Pop Star Dave Benton talks about the importance of tolerance

Throughout the week, campers participated in a stream of activities, which ranged from a role-play session in which the children acted out a variety of bullying scenarios and devised their own approaches to counter aggressive and demeaning behavior, to another in which campers engaged in an on-air mock interview to help with their English speaking skills. Campers also tackled a number of creative challenges designed to highlight the value of diversity in our lives, like learning dances from different countries, including a U.S. class on square dancing, and writing tolerance-themed proverbs.  Finally, collaborative projects that invited everyone’s involvement – including designing the camp flag –ensured that everyone felt part of the larger community. A uniting theme of “all together” concluded the week of activities.  Campers participated in a series of arts and crafts events, and then a graduation ceremony, in which they received diplomas signed by the U.S. Ambassador to Estonia!
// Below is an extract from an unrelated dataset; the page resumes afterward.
39 levels moved by 0.05 eV (root mean square; 4% of that gap), and 81 formation energies by 0.06, but 20 others, in which more than five atoms move over 0.5 Å, by 0.18 (15%). At the same structures, 16 r²SCAN levels differed in VASP by 0.04 eV, and 40 formation energies by 0.07 (root mean squares; 3 and 5% of the gap). From each method's conduction edge, 29 levels lay on average 0.57 eV higher in r²SCAN than in the RPA with G₀W₀'s edge, and 0.40 higher in HSE06 (19 and 14% of G₀W₀'s gap). DD-PBE0's and HISS's differed from the RPA's by 2 and 5% of it (root mean squares), though their gaps are 17% wider.", "lab_check": "We found no measured thermodynamic level or formation energy of this defect in an amorphous film, so those and their trends with composition are unchecked. In crystalline ZnO, each method makes the vacancy deep, with no stable +1 charge, as is observed. Its filled level's depth there was 32% (1.0 eV) less than its absorption peak's energy in HSE06, which misses our bar of 0.8 eV, and 9 to 11% less in DD-PBE0 and HISS. With no bar set, 53 neutral vacancies' filled levels in amorphous InGaZnO₄ were compared with the mean optical depths of states in two sorts of transistor, which were put down to vacancies only by comparison with DFT. On average HSE06's were 17 and 31% too shallow, DD-PBE0's 36 and 13% too deep, and HISS's within 15%. HSE06's gap of amorphous InGaZnO₄ is 21% under measured ones, and DD-PBE0's and HISS's are 8 to 9% over.", "cell": {"name": "cell 1", "atoms": "In12 Ga48 Zn12 O102", "side_Å": 12.91, "film's_density_g/cm³": 5.53, "defects_per_cm³": "5e+20"}, "table_in_r²SCAN": {"columns": "the O that was taken out and its metals; after a plain relaxation, the O whose place is vacant, the furthest move of an atom in Å and the energy; and the energy of the lowest minimum that was found with the first O's place vacant. Energies are in eV, over the table's lowest.", "rows": ["72 Ga3Zn 72 1.0 2.28 2.28", "73 Ga2Zn 73 0.9 3.94 2.66", "74 InGa2 74 1.0 2.70 1.98", "75 In2Ga 75 0.8 2.41 2.41", "76 InGa3 76 0.9 3.94 3.92", "77 Ga2Zn 154 2.4 0.00 none", "78 InGa2 78 1.1 2.31 2.31", "79 InGa2 79 1.0 3.23 3.23", "80 Ga2Zn 80 1.2 2.36 2.25", "81 Ga2Zn 81 1.2 3.11 3.11", "82 Ga2Zn 82 0.8 3.90 3.90", "83 InGa2 83 1.2 3.11 3.11", "84 InGa2 84 1.0 3.79 3.79", "85 Ga3Zn 85 0.8 2.77 2.24", "86 InGaZn2 86 1.6 2.41 2.41", "87 InGa2 87 0.9 2.74 2.73", "88 InGa3 123 1.7 1.48 2.01", "89 InGaZn 89 0.9 2.07 1.99", "90 InGaZn 90 1.2 2.56 2.48", "91 GaZn3 91 0.8 3.00 2.56", "92 Ga2Zn 92 1.1 3.58 3.58", "93 Ga2Zn 93 1.1 1.72 1.72", "94 In2Ga2 154 1.7 0.00 none", "95 Ga3 95 0.5 3.14 3.13", "96 InGa2 154 2.4 0.00 1.77", "97 InGaZn 97 1.3 2.62 2.62", "98 InGa2 98 1.2 1.44 1.42", "99 Ga3 99 1.0 1.93 1.71", "100 Ga3 100 1.3 3.81 3.81", "101 InGaZn 101 1.0 2.37 2.31", "102 Ga2Zn 102 1.1 3.40 3.40", "103 Ga3 103 1.1 2.96 2.96", "104 Ga2Zn 104 1.2 2.41 2.41", "105 Ga3 105 0.9 1.89 1.84", "106 Ga3 106 0.8 3.35 3.35", "107 InGa2 107 0.9 4.24 4.24", "108 InGa2 108 0.9 2.53 2.53", "109 Ga2Zn 109 0.6 2.59 2.59", "110 InGa2 110 1.1 2.00 2.00", "111 InGa2 111 1.3 1.54 1.17", "112 InGaZn2 154 2.1 0.00 2.78", "113 InGa2 160 1.5 1.07 1.23", "114 In2GaZn 114 1.1 1.80 1.73", "115 In2Ga2 115 0.6 2.31 2.31", "116 Ga3 162 1.9 2.62 3.49", "117 In2Zn 117 0.7 3.02 2.94", "118 Ga2Zn 118 1.8 2.10 2.10", "119 Ga2Zn 119 0.9 2.42 1.85", "120 Ga4 120 1.8 1.71 1.61", "121 InGa2Zn 121 0.8 2.10 1.22", "122 InGa2Zn 122 0.7 4.13 4.13", "123 InGa2 123 0.9 1.52 1.35", "124 InGa2 124 0.9 1.81 1.58", "125 Ga2Zn 125 1.2 2.10 1.41", "126 Ga2Zn 126 1.0 2.57 2.32", "127 InGa2 127 0.8 2.67 2.39", "128 Ga3Zn 154 2.2 0.03 none", "129 InGa2Zn 129 0.8 3.69 2.80", "130 In2Ga 130 1.0 2.53 1.26", "131 InGaZn 131 0.7 3.04 2.93", "132 InGa3 132 1.0 2.45 2.45", "133 Ga2Zn 133 1.3 4.26 4.26", "134 InGa2 134 0.8 2.91 2.82", "135 InGaZn 135 1.5 2.77 2.69", "136 Ga2Zn 136 1.4 1.88 1.84", "137 Ga3 137 1.2 2.65 2.65", "138 InGa2 138 1.4 1.67 1.58", "139 InGa2 139 1.1 3.01 3.01", "140 InGa2 93 1.8 1.72 1.83", "141 Ga3 141 1.2 3.25 2.40", "142 InGaZn2 142 1.6 1.91 1.91", "143 In2Ga 143 1.1 2.77 2.71", "144 Ga3 144 0.7 1.90 1.90", "145 InGa2 145 1.4 1.15 1.15", "146 Ga2Zn 146 0.8 2.91 2.89", "147 InGa2 147 1.2 1.58 1.56", "148 InGa2 148 1.2 2.37 2.24", "149 InGa2 149 1.0 1.52 1.24", "150 Ga3 150 2.4 2.86 2.73", "151 Ga3 151 1.4 3.87 3.87", "152 InGa2Zn 152 1.3 1.97 1.97", "153 Ga3 153 0.8 3.08 2.97", "154 Ga3 154 1.0 0.00 0.00", "155 InGaZn 155 0.8 2.53 2.53", "156 GaZn2 156 0.9 3.20 1.66", "157 In2Ga2 157 1.1 1.38 1.17", "158 InGa2 158 1.1 2.48 2.48", "159 InGa2 159 1.0 2.13 2.13", "160 Ga3 160 1.0 1.38 0.75", "161 Ga2Zn 161 0.8 2.87 2.87", "162 Ga3Zn 162 1.4 1.78 1.72", "163 Ga3 163 1.3 1.64 1.07", "164 InGa2 164 1.2 3.44 2.38", "165 Ga3Zn 162 2.7 2.08 none", "166 In2Ga 166 1.4 1.81 1.81", "167 Ga3 167 1.0 2.85 2.85", "168 Ga2Zn 168 0.5 2.14 2.14", "169 Ga3 169 0.8 2.63 2.04", "170 Ga2Zn2 170 1.0 1.85 1.05", "171 In2GaZn 171 0.9 2.17 1.48", "172 InGa2 172 1.0 2.85 2.04", "173 Ga3 173 0.4 1.65 0.88"], "after_a_plain_relaxation": {"mean_eV": 2.37, "standard_deviation_eV": 0.93, "mean_by_metals_eV": {"In2Ga2": "1.23 at 3 sites", "InGaZn2": "1.44 at 3 sites", "Ga3Zn": "1.79 at 5 sites", "InGa2": "2.27 at 28 sites", "In2Ga": "2.38 at 4 sites", "Ga3": "2.50 at 19 sites", "InGaZn": "2.56 at 7 sites", "InGa3": "2.62 at 3 sites", "Ga2Zn": "2.65 at 19 sites", "InGa2Zn": "2.97 at 4 sites"}}}, "cell's_gap_eV": {"r²SCAN": 2.08, "HSE06": 3.2, "DD-PBE0": 4.34, "HISS": 4.18, "HSE06, relaxed": 3.25}, "lowest_at_charge_+2": [{"site": "O 154 (Ga3)", "its_metals_in_the_perfect_film_(and_how_many_O_each_has)": "Ga at 1.88 Å (5 O), Ga at 1.91 Å (5 O), Ga at 1.99 Å (6 O)", "film's_change": {"furthest_move": "Zn by 0.98 Å", "move_over_0.5_Å": "1 Zn and 2 O", "bonds_broken": "2 In–O and 1 Zn–O", "bonds_made": "1 Zn–O"}, "atoms_within_3.5_Å_xyz": "O 0.58 -0.50 1.52; Ga -0.58 -0.88 -1.86; O 1.28 -0.88 -1.48; Ga 1.70 -1.30 0.33; Ga -0.47 0.97 1.91; O -1.34 -1.92 -0.55; O -1.89 1.54 0.86; O 0.47 2.35 1.00; O -1.56 0.62 -2.34; Ga -2.62 -1.37 0.66; Ga -1.01 2.92 -0.13; O -1.91 -0.87 2.34; Ga 2.25 0.53 -2.37; Ga 2.20 2.47 0.48; O 2.85 1.54 -0.98; O 1.35 -3.06 0.62; In 0.06 -2.09 2.77; O 0.02 3.06 -1.67", "formation_energy_eV": {"r²SCAN": 1.94, "HSE06": 2.09, "DD-PBE0": 3.07, "HISS": 2.97, "HSE06, relaxed": 2.17}}, {"site": "O 154 (Ga3)", "its_metals_in_the_perfect_film_(and_how_many_O_each_has)": "Ga at 1.88 Å (5 O), Ga at 1.91 Å (5 O), Ga at 1.99 Å (6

Campers work together on arts and crafts activities
The camp will take place again in Estonia in 2014. Then, U.S.Embassy Vilnius is proud to announce that it will move to Lithuania for 2015 and 2016. Through these and other ongoing programs, Baltic youth can continue to gain from the experience of coming together to learn about tolerance, improve their English language skills, and make new, diverse friends.  Indeed, the relationships forged through this and previous years’ camps are already bridging significant national, linguistic and cultural borders.  As one young camper put it, “It’s great to have friends who don’t speak your own language!”